A quick sense of humor is surely one of the happiest of mortal possessions. It saves a man from many a bitter fall consequent upon his taking himself too seriously. He who has learned to laugh at himself is a near neighbor to happiness, for vanity never increases beyond the danger-point in the truly humorous man. A kindly feeling for the ludicrous easily smooths away the sharp edges of disappointment and humiliation, and the wise man draws back from many an act and many a speech which passion or even calculation dictates, but which humor instantly represents to him by an image as undignified and absurd. Humor also, which is inseparable from tenderness, illuminates for us the cranks and eccentricities of our neighbors, so that we are attracted by them rather than repelled. It is the source of that joyous spirit of tolerance which is a necessary condition of happy living. Through it we learn to find our delight in the mere sound and spectacle of life.

The season at which happiness is most fully within our reach is not, it seems to me, the season of youth, so much extolled, but rather that of early middle age. We have passed through our period of storm and stress. We are no longer torn by the deep agitations of youth. With the full capacity to enjoy, our mental and spiritual faculties are settled and matured. We are in a position to appreciate experience, to digest and make the most of it. Moreover, the soul is stored with memories, a possession of which few of us sufficiently avail ourselves, or realize the value. It is in memory, the recollection of things adventitious or episodical, that our deepest and securest pleasures consist. Let us illustrate this by a parable.

We paddled into a little lake—I and my friends—in our Indian birch canoe. We were hungry, and we wanted fish. We found a tanned and wrinkled trapper at the door of his cabin, and questioned him as to the waters. There had once, he said, been many gray trout there, but now they were all gone, and we must look for them in the next lake. We portaged and passed into the next lake. We found there another trapper, thin-lipped, and with deep-set furtive eyes, who told us that the gray trout had descended into the deep waters and could only with great difficulty be caught, but that there were many in the next lake. Into the next lake we portaged and passed, only to learn that the gray trout must be sought in a lake still farther beyond. On we went from lake to lake, till we had lost ourselves in the wilderness, but we never found the gray trout. Not the gray trout, indeed; but how many other things were conferred upon us, things vital and beautiful, a store of inextinguishable reminiscence!
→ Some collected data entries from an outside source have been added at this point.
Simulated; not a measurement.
{"formula": "AgSeO4", "space_group": "P-1", "property": "relaxed structure and formation energy", "method": {"name": "r²SCAN", "program": "dft", "known_error": "On oxides and halides in our tests, it missed measured formation enthalpies by 0.07 eV per atom and volumes by 1% on average. Its competing phases and elements may have used any of our builds. Put on one zero, their energies agreed within 0.13 meV per atom in nine of ten, but about one magnetic run in fifty ended in another state."}, "notes": ["The hull is built from a list of measured and predicted phases of these elements, in the same method. Most of those were relaxed by a learned potential and then loosely by DFT, which in a few left the potential's cell as it was.", "In our tests the cohesive energies of 22 transition metals missed by 0.4 eV per atom on average, and a compound carries its elements' errors in proportion.", "A label such as Ag1 counts that element's sites, in the structure's order.", "The formation energy is relative to fcc Ag, trigonal Se and O₂ molecules.", "Its gap is called direct or indirect in the zone of the magnetic cell, which is twice as large as the crystal's primitive cell and folds its bands.", "r²SCAN can choose the wrong magnetic order, or give one to a crystal that really has none."], "caution": "Some of these results are doubtful; see the notes after them.", "structure": {"cell": {"a": 4.879, "b": 4.984, "c": 8.194, "alpha": 74.89, "beta": 84.92, "gamma": 72.32}, "sites": [["Ag", "1a", 0, 0, 0], ["Ag", "1f", 0.5, 0, 0.5], ["Se", "2i", 0.0767, 0.6049, 0.7375], ["O", "2i", 0.1058, 0.2561, 0.7619], ["O", "2i", 0.2216, 0.6353, 0.9046], ["O", "2i", 0.2624, 0.1909, 0.2704], ["O", "2i", 0.2524, 0.6929, 0.5603]], "relaxed_in": "r²SCAN", "before_relaxation": {"source": "a calculated one from the Open Quantum Materials Database", "space_group": "P-1", "cell": {"a": 4.771, "b": 4.967, "c": 8.273, "alpha": 75.52, "beta": 86.5, "gamma": 71.45}, "sites": [["Ag", "1a", 0, 0, 0], ["Ag", "1f", 0.5, 0, 0.5], ["Se", "2i", 0.0833, 0.6056, 0.7439], ["O", "2i", 0.1045, 0.253, 0.7665], ["O", "2i", 0.2438, 0.6263, 0.9145], ["O", "2i", 0.2649, 0.1654, 0.2639], ["O", "2i", 0.2648, 0.6783, 0.5675]]}}, "values": {"formation_energy_eV_per_atom": -0.467, "energy_above_hull_meV_per_atom": 28, "cohesive_energy_eV_per_atom": 3.26, "band_gap_eV": 0.7, "gap_is_direct": false, "least_direct_gap_eV": 0.73, "density_g_per_cm3": 4.54, "volume_Å3_per_atom": 15.27, "magnetic_order": "antiferromagnetic", "kind_of_order_is_decided_in_this_method": true, "net_moment_μB_per_formula_unit": 0.0, "dimensions_of_bonding": 3, "is_polar": false, "nearest_neighbours_Å": {"Se–O": 1.65, "Ag–O": 2.12}, "neighbours": {"Ag1 and Ag2": "4 O at 2.12 to 2.16 Å [AgO₄ square, angles 86 to 94°]", "Se": "4 O (1 at 1.65 and 3 at 1.66 Å) [SeO₄ tetrahedron, angles 105 to 113°]", "O1, O2, O3 and O4": "1 Se at 1.65 to 1.66 Å and 1 Ag at 2.12 to 2.16 Å (Se–O–Ag 116 to 127°)"}, "lowest_mixture_of_other_formulas": [{"formula": "Ag2SeO4", "space_group": "Fddd", "share_of_atoms": 0.583, "formation_energy_eV_per_atom": -0.54, "structure_is_from": "the Materials Project"}, {"formula": "SeO2", "space_group": "P4_2/mbc", "share_of_atoms": 0.25, "formation_energy_eV_per_atom": -0.705, "structure_is_from": "the Materials Project"}, {"formula": "O2", "space_group": "C2/m", "share_of_atoms": 0.167, "formation_energy_eV_per_atom": -0.028, "structure_is_from": "the Materials Project"}], "energy_above_that_mixture_meV_per_atom": 28}, "notes_on_the_results": {"notes": ["DFT reaches this structure both by itself and after a learned potential has taken the relaxation's first steps. No distortion of lower symmetry was looked for, except any that an order of spins or orbitals brings, so the crystal may be unstable against one.", "Through its 4 O, each Ag shares corners with 4 Se. Through its 4 O, Se shares corners with 4 Ag.", "Another structure of this formula, one built by analogy with a form of CuSeO₄, in space group Pnma, lies 8 meV per atom below the crystal. That structure has a formation energy of −0.475 eV per atom and 15.1 Å³ per atom, and is listed with 24 atoms in its primitive cell. On its own mesh of k-points, that structure's gap is 0.6 eV in r²SCAN (a full calculation may find another magnetic order, and a gap that differs by about 1 eV).", "Without a U, the gap in r²SCAN of a compound with moments on an open d shell can be several times too narrow."]}, "run_times": {"relaxation_and_ground_state": ["The learned potential PET-MAD, first guess at the structure, which DFT may not use (12 atoms): 14 s on 4 vCPUs (AMD EPYC).", "r²SCAN single point, 3 runs (12 atoms): from 9 s (75 k-points, light settings) to 19 s (60 k-points, spin-polarised) on 4 vCPUs (AMD EPYC), summing to 42 s.", "r²SCAN single point, 34 runs (spin-polarised): from 7 s (12 atoms, 75 k-points, light settings) to 30 s (24 atoms, 128 k-points) on 16 vCPUs (AMD EPYC), summing to 7.0 min.", "r²SCAN relaxation, 9 runs (spin-polarised): from 11 s (12 atoms, 60 k-points, 2 steps) to 52 s (24 atoms, 54 k-points, 10 steps) on 16 vCPUs (AMD EPYC), summing to 4.0 min.", "r²SCAN single point with band energies, 2 runs (24 atoms, 112 k-points, spin-polarised): 34 s (bands at 75 k-points) and 59 s (bands at 216 k-points) on 16 vCPUs (AMD EPYC).", "Together these used 3.4 vCPU-hours."]}}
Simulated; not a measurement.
{"material": "amorphous Si₆₇La₁₉Al₁₄ oxynitride with 30% N", "nominal_atomic_percent": {"Al": 5.39, "La": 7.32, "N": 18.44, "O": 43.03, "Si": 25.81}, "how_its_cells_were_made": "The learned potential PET-MAD-S 1.6 cooled 6 melts of about 100 atoms (starting temperature 3700 to 4200 K) at 81 to 93 K/ps, with its pressure corrected to DFT's, to 45% of their starting temperature, and then to 300 K in a few ps. VASP, in r²SCAN+rVV10 without spin, then relaxed each glass's atoms and volume at 0 K. Springs kept the hot anions from pairing. So fast a quench leaves more disorder than a real glass has, and the composition may really crystallise or unmix.", "cell": "Number 4 of 6. One cell's values scatter about the glass's.", "atoms_in_the_cell": {"Al": 5, "La": 7, "N": 18, "O": 43, "Si": 26}, "structure": {"method": "A learned potential's quench, last relaxed in r²SCAN+rVV10 by our DFT code.", "cubic_cell_side_angstrom": 10.748, "positions_angstrom": {"Al": [[9.38, 1.88, 9.7], [5.47, 2.78, 3.27], [7.05, 6.32, 10.01], [10.69, 3.3, 6.77], [9.24, 6.41, 5.65]], "La": [[10.19, 7.95, 9.1], [3.22, 0.01, 2.29], [1.94, 7.15, 1.36], [1.89, 4.21, 9.59], [9.0, 5.31, 1.8], [4.93, 8.59, 6.2], [2.78, 2.29, 5.41]], "N": [[8.5, 3.29, 10.54], [8.23, 5.47, 8.73], [9.16, 8.24, 4.35], [2.94, 8.82, 5.14], [1.07, 8.55, 3.62], [9.27, 3.15, 2.84], [4.52, 6.07, 1.84], [7.44, 5.95, 6.04], [3.75, 5.96, 9.94], [6.44, 3.76, 4.57], [10.54, 1.07, 0.12], [4.08, 2.34, 7.72], [0.52, 10.11, 8.76], [6.57, 2.72, 1.76], [2.5, 6.28, 3.57], [0.31, 9.87, 5.96], [6.8, 1.83, 6.81], [6.32, 4.88, 0.09]], "O": [[7.48, 1.5, 4.05], [8.48, 0.82, 8.7], [10.25, 10.05, 2.4], [8.34, 7.4, 10.5], [1.66, 4.23, 7.14], [3.94, 3.69, 0.56], [5.96, 4.25, 7.55], [8.96, 3.09, 5.64], [1.16, 6.39, 8.49], [0.59, 1.64, 6.96], [2.34, 2.07, 1.91], [1.19, 6.78, 5.82], [1.74, 9.97, 0.48], [6.55, 9.8, 10.55], [8.48, 10.37, 6.36], [1.76, 4.67, 1.33], [4.99, 5.94, 4.62], [4.36, 0.22, 9.48], [7.9, 8.65, 2.16], [10.14, 3.27, 8.6], [6.35, 10.13, 7.93], [8.31, 0.8, 1.62], [0.55, 3.34, 4.95], [2.62, 0.19, 7.26], [2.13, 1.45, 9.56], [6.08, 6.63, 8.49], [10.32, 7.32, 1.88], [9.04, 9.59, 0.12], [4.61, 8.52, 8.98], [9.66, 5.33, 4.21], [7.27, 6.38, 3.47], [6.82, 8.68, 5.08], [6.14, 2.46, 9.53], [6.2, 7.55, 0.53], [4.45, 1.51, 3.85], [10.21, 5.22, 6.74], [1.92, 0.47, 4.25], [9.4, 7.87, 6.86], [3.82, 3.94, 3.15], [3.82, 6.77, 7.22], [5.65, 8.33, 3.03], [10.37, 5.25, 10.38], [3.79, 8.59, 1.3]], "Si": [[3.98, 5.62, 3.39], [2.04, 7.47, 4.6], [5.71, 2.7, 7.95], [6.57, 5.44, 4.69], [1.01, 5.74, 7.02], [1.54, 9.76, 4.78], [8.0, 2.07, 2.55], [7.59, 0.42, 7.45], [9.87, 3.69, 4.29], [6.82, 3.24, 0.1], [0.88, 0.07, 7.3], [5.06, 7.7, 1.69], [7.39, 2.54, 5.34], [4.38, 6.89, 8.69], [5.5, 9.84, 9.33], [9.63, 0.03, 1.09], [7.01, 5.48, 7.58], [3.35, 1.06, 8.5], [2.82, 3.54, 1.78], [4.69, 5.17, 0.38], [9.28, 4.42, 9.49], [7.27, 8.12, 3.64], [1.08, 0.2, 10.15], [7.64, 8.72, 0.53], [10.22, 8.53, 2.99], [9.46, 9.17, 5.83]]}}, "density": {"method": "The volume that VASP's r²SCAN+rVV10 gave after the learned potential's quench.", "known_error": "It was 4% from the measured density (root mean square) in 45 oxide glasses and dense films.", "g_per_cm3": 3.71}, "thermal_conductivity": {"method": "Calculated by the harmonic theory of Allen and Feldman, in r²SCAN+rVV10 without spin, by our plane-wave PAW DFT code. That relaxed the cell's atoms again at its volume, to 0.003 eV/Å, and found its force constants by perturbation theory, at 500 eV and Γ. They were interpolated to 4×4×4 wavevectors, with the long-ranged forces of the Born charges. A mode's diffusivity sums its couplings to the others by the heat flux, and we gave that sum's delta function a Gaussian's standard deviation of 1.5 meV, which is four spacings of the lower half of the modes. The modes have Bose–Einstein statistics, and the structure is frozen at every temperature. Anharmonicity, the long free paths of sound waves, any electrons' heat and a film's interfaces are left out.", "known_error": "It usually reads low, and it failed its check on films. For about 55 bulk oxide glasses at room temperature, it gave a median 0.8 of the measured value, and 0.65 to 1.1 for eight in ten. About a quarter of those were measured as diffusivities, which we multiplied by our own heat capacities. For 19 oxide and nitride films the median was 0.8 too, but that range was 0.5 to 1.6, and it predicted the changes between one laboratory's films no better than assuming none. In–Zn and In–Ga–Zn oxides read 0.45 to 0.75, and no oxide of Hf or Zr could be checked. Other temperatures are nearly unchecked, and the cold values can be much lower still, as Si₃N₄'s was at 100 K.", "at_300_k_w_per_m_k": 0.845, "along_x_y_and_z_at_300_k_w_per_m_k": [0.785, 0.857, 0.893], "by_temperature_w_per_m_k": {"100 K": 0.359, "150 K": 0.538, "200 K": 0.672, "250 K": 0.771, "300 K": 0.845, "400 K": 0.945, "500 K": 1.01, "600 K": 1.05}}, "dielectric_response": {"method": "Perturbation theory in r²SCAN+rVV10 by our DFT code, on a shifted 2×2×2 mesh, with the ions' part from the harmonic modes at Γ. One soft mode can dominate that part in a cell.", "known_error": "These weren't themselves checked against measurements. In 356 oxide cells both constants were a median 2% above those of a method in VASP, whose static constant erred by about 25% against measured oxides. That one was 1.6 to 1.8 times too high for five of nine films with much La or Zr, and only 0.4 to 0.6 of the four highest measured constants, those of Nb₂O₅, SrTa₂O₆, LaLuO₃ and a bismuth borate.", "electronic_dielectric_constant": 3.3, "static_dielectric_constant": 10.7, "mean_born_charges_e": {"Al": 2.85, "La": 4.01, "N": -2.28, "O": -1.99, "Si": 3.24}}, "run_times": ["r²SCAN+rVV10 relaxation, perturbation theory with a field and Allen–Feldman sums in our DFT code (99 atoms): 474 s on 16 vCPUs (AMD EPYC)."]}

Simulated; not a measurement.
{"formula": "TbN", "space_group": "Fm-3m", "property": "Seebeck coefficient against doping and temperature", "of": {"carriers": "electrons"}, "method": {"name": "Boltzmann equation at a constant relaxation time, on r²SCAN's bands with spin–orbit coupling", "program": "VASP 6.6.1 and BoltzTraP2 26.3.1", "known_error": "In our tests on 18 doped crystals with gaps under 1 eV in r²SCAN, it missed 76 measured coefficients by 24 μV/K in the median, and nine in ten by under 100."}, "notes": ["The bands are VASP's, with its own PAW files, since our DFT code can't give spin–orbit coupling with the PAW files that we made to hold 4f in the core. So their gap without the coupling can differ from the ground state's.", "BoltzTraP2 interpolated the bands from 183 k-points that symmetry leaves distinct, and misses further points near the edges by about 1 meV.", "The undoped values hang on the gap, and the coefficient above all on the assumption that electrons and holes have the same relaxation time. At 300 K they hold only for a perfect crystal, since a real one's defects can outnumber so few carriers.", "Each mass is that of one parabolic band with as many electrons and the same conductivity or Seebeck coefficient. Those are of the electrons alone, and count the undoped crystal's own among them.", "While one sign of carrier conducts, the coefficient depends on how the relaxation time changes with energy, and not on its length. The second set of values has scattering in proportion to the density of states, which in doped crystals missed measurements by more, nearly always falling short, and sometimes had the wrong sign.", "The highest power factor is sought among the dopings of 10¹⁷ to 10²¹ per cm³ that give the coefficient the carriers' own sign, and leave the Fermi level within 0.5 eV of the gap.", "Doping only moves the Fermi level in the static crystal's bands, which is crude at 10²¹ per cm³. Phonon drag and polarons are left out, and whether the crystal can be so doped or so heated isn't calculated.", "The remaining notes are on the crystal's structure and ground state.", "Tb is calculated as trivalent, with its 4f electrons held in the core, so their moment and levels are left out. Its PAW file is pslibrary's, regenerated with an added f projector that was set by agreement with VASP."], "caution": "Some of these results are doubtful; see the notes after them.", "structure": {"cell": {"a": 4.926}, "sites": [["Tb", "4a", 0, 0, 0], ["N", "4b", 0.5, 0.5, 0.5]], "relaxed_in": "r²SCAN", "starting_structure": "a measured one from the Crystallography Open Database"}, "values": {"net_doping_per_cm3": [1e+18, 1e+19, 1e+20, 1e+21], "seebeck_coefficient_microvolt_per_K": {"300 K": [-406, -216, -73, null], "600 K": [-236, -289, -133, null], "900 K": [-128, -193, -175, null]}, "seebeck_coefficient_with_scattering_by_density_of_states_microvolt_per_K": {"300 K": [-351, -166, -40, null], "600 K": [-287, -241, -85, null], "900 K": [-214, -217, -122, null]}, "conductivity_over_relaxation_time_1e18_per_ohm_m_s": {"300 K": [0.16, 1.6, 14, null], "600 K": [0.48, 1.5, 13, null], "900 K": [2.2, 2.7, 12, null]}, "undoped_seebeck_coefficient_microvolt_per_K": {"300 K": -314, "600 K": -180, "900 K": -118}, "undoped_seebeck_coefficient_with_scattering_by_density_of_states_microvolt_per_K": {"300 K": -440, "600 K": -271, "900 K": -212}, "undoped_conductivity_over_relaxation_time_1e18_per_ohm_m_s": {"300 K": 0.0076, "600 K": 0.42, "900 K": 2.2}, "undoped_carriers_of_each_sign_per_cm3": {"300 K": 3.4e+16, "600 K": 2.2e+18, "900 K": 1.2e+19}, "fermi_level_above_the_conduction_band_bottom_eV": {"300 K": [-0.06, 0.01, 0.14, null], "600 K": [-0.12, -0.05, 0.12, null], "900 K": [-0.11, -0.08, 0.08, null]}, "conductivity_mass_in_electron_masses": {"300 K": [0.17, 0.18, 0.21, null], "600 K": [0.2, 0.2, 0.22, null], "900 K": [0.22, 0.22, 0.23, null]}, "seebeck_mass_in_electron_masses": {"300 K": [0.51, 0.51, 0.54, null], "600 K": [0.53, 0.53, 0.56, null], "900 K": [0.56, 0.56, 0.57, null]}, "highest_power_factor_over_relaxation_time_1e10_W_per_m_K2_s": {"300 K": 8.6, "600 K": 23, "900 K": 41}, "doping_at_that_power_factor_per_cm3": {"300 K": 3e+19, "600 K": 9e+19, "900 K": 2e+20}, "seebeck_coefficient_at_that_power_factor_microvolt_per_K": {"300 K": -136, "600 K": -138, "900 K": -131}, "gap_of_these_bands_eV": 0.31}, "ground_state": {"method": "r²SCAN", "program": "our DFT code", "energy_above_hull_meV_per_atom": 0, "magnetic_order_without_4f_moments": "none"}, "notes_on_the_results": {"notes": ["The undoped crystal's own electrons and holes change the coefficient by 10 μV/K or more up to 10¹⁹ per cm³ at 600 K and up to 10¹⁹ at 900 K, and the second set's often at heavier doping and lower temperature too. Those values hang on the gap, and on giving electrons and holes the same relaxation time. r²SCAN usually makes a gap too narrow. In our DFT code and without spin–orbit coupling, HSE06 gives these bands a gap of 0.79 eV.", "The bands have a gap of 0.31 eV, against a gap of 0.36 eV without spin–orbit coupling. The 4f electrons of Tb are held in the core. That leaves out their moments, which would scatter the carriers, and their levels, which may lie in the gap and trap them.", "Within 0.3 eV of their bottom, the conduction bands have minima at X (3 valleys). Valleys with a barrier of under 15 meV between them count as one.", "A null Seebeck coefficient at one doping is where the Fermi level would lie over 0.5 eV beyond the gap, which wasn't calculated.", "The remaining notes are on the crystal's structure and ground state.", "In r²SCAN, a gap as narrow as this crystal's is often half the real one, or less."]}, "run_times": {"this_property": ["VASP, r²SCAN single point, 2 runs (2 atoms): 12 s (6×6×6 k-mesh, light settings) and 17 s (9×9×9 k-mesh) on 4 vCPUs.", "VASP, r²SCAN single point with band energies (2 atoms, 9×9×9 k-mesh, bands at 146 k-points): 40 s on 4 vCPUs (AMD EPYC).", "VASP, r²SCAN+SOC single point with band energies, 4 runs (2 atoms, 9×9×9 k-mesh): from 85 s (bands at 55 k-points) to 2.8 min (bands at 56 k-points) on 4 vCPUs, summing to 7.9 min.", "BoltzTraP2, band interpolation and Boltzmann transport (2 atoms, 4 bands, 183 irreducible k-points): 24 s on 4 vCPUs (AMD EPYC).", "BoltzTraP2, band interpolation and search for valleys (2 atoms, 4 bands, 183 irreducible k-points): 30 s on 4 vCPUs (AMD EPYC).", "Together these used 40 vCPU-minutes."]}}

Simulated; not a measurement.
{"formula": "BaSi(PO4)2", "space_group": "R-3m", "property": "relaxed structure and formation energy", "method": {"name": "r²SCAN", "program": "dft", "known_error": "On oxides and halides in our tests, it missed measured formation enthalpies by 0.07 eV per atom and volumes by 1% on average. Its competing phases and elements may have used any of our builds. Put on one zero, their energies agreed within 0.13 meV per atom in nine of ten, but about one magnetic run in fifty ended in another state."}, "notes": ["A learned potential took the relaxation's first steps, and DFT finished it. No distortion of lower symmetry was looked for, except any that an order of spins or orbitals brings, so the crystal may be unstable against one.", "The hull is built from a list of measured and predicted phases of these elements, in the same method. Most of those were relaxed by a learned potential and then loosely by DFT, which in a few left the potential's cell as it was.", "A label such as O1 counts that element's sites, in the structure's order.", "The gap in r²SCAN is typically 20 to 30% too narrow, by our tests."], "values": {"formation_energy_eV_per_atom": -2.724, "energy_above_hull_meV_per_atom": 106, "cohesive_energy_eV_per_atom": 5.74, "band_gap_eV": 5.34, "gap_is_direct": true, "least_direct_gap_eV": 5.34, "density_g_per_cm3": 3.8, "volume_Å3_per_atom": 12.95, "magnetic_order": "none", "dimensions_of_bonding": 3, "is_polar": false, "nearest_neighbours_Å": {"P–O": 1.52, "Si–O": 1.75, "Ba–O": 2.92}, "neighbours": {"Ba": "18 O (6 at 2.92 and 12 at 3.61 Å)", "Si": "6 O at 1.75 Å [SiO₆ octahedron]", "P": "4 O at 1.52 Å", "O1": "1 P at 1.52 Å and 3 Ba at 2.92 Å", "O2": "1 P at 1.52 Å, 1 Si at 1.75 Å (P–O–Si 161°) and 2 Ba at 3.61 Å"}, "shortest_distances_of_other_pairs_Å": {"Ba–P": 3.58}, "lowest_mixture_of_other_formulas": [{"formula": "Si5O(PO4)6", "space_group": "R-3", "share_of_atoms": 0.5, "formation_energy_eV_per_atom": -2.603, "structure_is_from": "the Materials Project"}, {"formula": "Ba2P2O7", "space_group": "Pnma", "share_of_atoms": 0.458, "formation_energy_eV_per_atom": -3.018, "structure_is_from": "the Materials Project"}, {"formula": "SiO2", "space_group": "P3_221", "share_of_atoms": 0.042, "formation_energy_eV_per_atom": -3.021, "structure_is_from": "the Materials Project"}], "energy_above_that_mixture_meV_per_atom": 87}, "structure": {"cell": {"a": 4.927, "c": 22.18}, "sites": [["Ba", "3a", 0, 0, 0], ["Si", "3b", 0, 0, 0.5], ["P", "6c", 0, 0, 0.2356], ["O", "6c", 0, 0, 0.3041], ["O", "18h", 0.1639, 0.8361, 0.4526]], "relaxed_in": "r²SCAN", "before_relaxation": {"source": "a calculated one from the Alexandria database", "space_group": "R-3m", "cell": {"a": 4.96, "c": 22.968}, "sites": [["Ba", "3a", 0, 0, 0], ["Si", "3b", 0, 0, 0.5], ["P", "6c", 0, 0, 0.2338], ["O", "6c", 0, 0, 0.3007], ["O", "18h", 0.1637, 0.8363, 0.4536]]}}, "notes_on_the_results": {"notes": ["Through its 18 O, Ba shares faces with 6 Ba and 6 P, and edges with 6 Si. Through its 6 O, Si shares edges with 6 Ba, and corners with 6 P. Through its 4 O, P shares faces with 3 Ba, and corners with 3 Si.", "The formation energy is relative to bcc Ba, diamond Si, black P (measured enthalpies usually start from red P or else from white P, which lies higher) and O₂ molecules.", "The crystal lies 106 meV per atom above another structure of this formula, one from OQMD in space group C2/m. That structure has a formation energy of −2.830 eV per atom and 12.5 Å³ per atom, and is listed with 12 atoms in its primitive cell. On its own mesh of k-points, that structure's gap is 6.2 eV in r²SCAN.", "No moments survive from a start with parallel spins.", "The band gap is direct, at Γ. The valence bands are as high at the zone-boundary point k = (0, 0, 1.5), to within 0.01 eV. Here k is in the reciprocal axes of the conventional cell."]}, "run_times": {"relaxation_and_ground_state": ["The learned potential PET-MAD, first guess at the structure, which DFT may not use (12 atoms): 14 s on 4 vCPUs (Intel Xeon).", "r²SCAN single point, 2 runs (12 atoms): 10 s (108 k-points, spin-polarised) and 11 s (256 k-points) on 4 vCPUs (AMD EPYC).", "r²SCAN relaxation (12 atoms, 108 k-points, 6 steps): 12 s on 4 vCPUs (AMD EPYC).", "r²SCAN single point with band energies, 2 runs (12 atoms, 64 k-points): 7 s (bands at 19 k-points) and 10 s (bands at 48 k-points) on 4 vCPUs (AMD EPYC).", "Together these used 4.3 vCPU-minutes."]}}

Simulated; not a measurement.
{"formula": "Y6ScIn3", "space_group": "P2_1/m", "property": "magnetic ground state among collinear orders", "method": {"name": "r²SCAN", "program": "dft", "known_error": "On metals with no moment on V to Ni or in an f shell in our tests, it told rightly whether a magnet has a net moment or is an antiferromagnet in 4 of 7, gave moments to 7 of 18 that have no magnetic order, and made weak magnets' moments several times too large. Its competing phases and elements may have used any of our builds. Put on one zero, their energies agreed within 0.13 meV per atom in nine of ten, but about one magnetic run in fifty ended in another state."}, "notes": ["The moments are spins alone, and a site's is that within a sphere whose radius is about 0.4 of its atom's shortest bond.", "A label such as Y1 counts that element's sites, in the structure's order.", "r²SCAN can give a metal moments that are too large, or that the real one lacks, and can choose the wrong order."], "caution": "Some of these results are doubtful; see the notes after them.", "values": {"magnetic_order": "antiferromagnetic", "kind_of_order_is_decided_in_this_method": false, "net_moment_μB_per_formula_unit": 0.0, "site_moments_μB": {"Y1": [0.11, -0.11], "Y2": [0.31, -0.31], "Y3": [0.4, -0.4], "Y4": [0.17, -0.17], "Y5": [0.33, -0.33], "Y6": [0.13, -0.13], "Sc": [0.74, -0.74], "In2": [0.04, -0.04]}, "list_of_orders": [{"order": "spins opposed in none of the Sc–Y2 pairs at 3.37 Å, none of the Sc–Y5 pairs at 3.44 Å, none of the Y3–Y4 pairs at 3.54 Å, half of the Y2–Y2 pairs at 5.27 Å and none of the Y3–Y3 pairs at 5.62 Å", "energy_meV_per_magnetic_atom": -1.4}, {"order": "the ground state's order (spins opposed in none of the Sc–Y2 pairs at 3.37 Å, none of the Sc–Y5 pairs at 3.44 Å, all of the Y3–Y4 pairs at 3.54 Å, half of the Y2–Y2 pairs at 5.27 Å and all of the Y3–Y3 pairs at 5.62 Å)", "energy_meV_per_magnetic_atom": -1.3}, {"order": "parallel spins", "energy_meV_per_magnetic_atom": 0}, {"order": "spins opposed in all of the Sc–Y2 pairs at 3.37 Å, all of the Y3–Y4 pairs at 3.54 Å, half of the Y2–Y2 pairs at 5.27 Å and all of the Y3–Y3 pairs at 5.62 Å (0.3 μB on only 3/5 of the Y and 0.3 μB on Sc)", "energy_meV_per_magnetic_atom": 32}]}, "structure": {"cell": {"a": 9.815, "b": 5.268, "c": 11.39, "beta": 103.29}, "sites": [["Y", "2e", 0.0524, 0.25, 0.4085], ["Y", "2e", 0.2274, 0.25, -0.0168], ["Y", "2e", 0.3696, 0.25, 0.2856], ["Y", "2e", 0.4074, 0.25, 0.6022], ["Y", "2e", 0.6883, 0.25, 0.2151], ["Y", "2e", 0.852, 0.25, 0.8176], ["Sc", "2e", 0.5409, 0.25, 0.9104], ["In", "2e", 0.1262, 0.25, 0.6978], ["In", "2e", 0.7218, 0.25, 0.5324], ["In", "2e", 0.9673, 0.25, 0.1127]], "relaxed_in": "r²SCAN", "starting_structure": "a calculated one from the Alexandria database"}, "ground_state": {"method": "r²SCAN", "program": "dft", "energy_above_hull_meV_per_atom": 76}, "notes_on_the_results": {"notes": ["By their coarse meshes of k-points, the list's energies can be several meV off.", "The magnetic order is undecided, since the lowest states are too close to rank with confidence. One of them has a net moment of 4.0 μB per formula unit, and the values are for another. Spins are parallel out to 5.27 Å, and opposed in all of the Y3–Y3 pairs at 5.62 Å and in all of the Sc–Y3 pairs at 6.93 Å. That leaves out the Y atoms with smaller moments.", "This is the lowest state found from 41 collinear starts. The list's distances and energies, per magnetic atom, are from rougher runs with fewer k-points, on the structure relaxed from parallel spins. With the full k-points, and relaxed only where that promised a gain, this state lies 2.8 meV per magnetic atom below parallel spins. Relaxing this order promised next to no gain, so its structure is the one to which the parallel start relaxed. The order that is lowest in the list has no final run to set against this one, so the pattern of the opposed spins is in doubt. The list leaves out further states, from +3.1 up. The atoms that count as magnetic here are 1/6 of the Y and all of the Sc."]}}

Years afterward we remembered the rare brown water, deep and dark, in the cool abysses of lakes, golden and glowing at mid-day over the rocks and shallows; the tingling forest air; the solemn and fane-like pine woods; the morning mists reeling before the sunrise into rosy shattered spirals; the cold and lonely nights, near and radiant with stars; the passing of the loons above us; voices of the Northern solitude, weird and disconsolate; the ringing of the axes of woodmen at dawn hewing a path in the unbroken wilderness. These and many other things we remembered afterward with luxurious joy, when the gray trout were no longer a care to us.

So is it with happiness. We spend long lives in the pursuit of objects which we seldom attain, but always before us are the glories of anticipation, and behind us the magical playhouse of memory. Let us therefore cultivate a mood of the utmost spiritual openness. Let us not be exacting with life, nor demand too much of the present hour. Let us be content if we lay up for ourselves treasures of fruitful memory; for there is an alchemy in the imagination which can brew pleasure out of the most unpromising material, and gleams of a curious sunshine will some day fall even upon the recollection of our darkest miseries.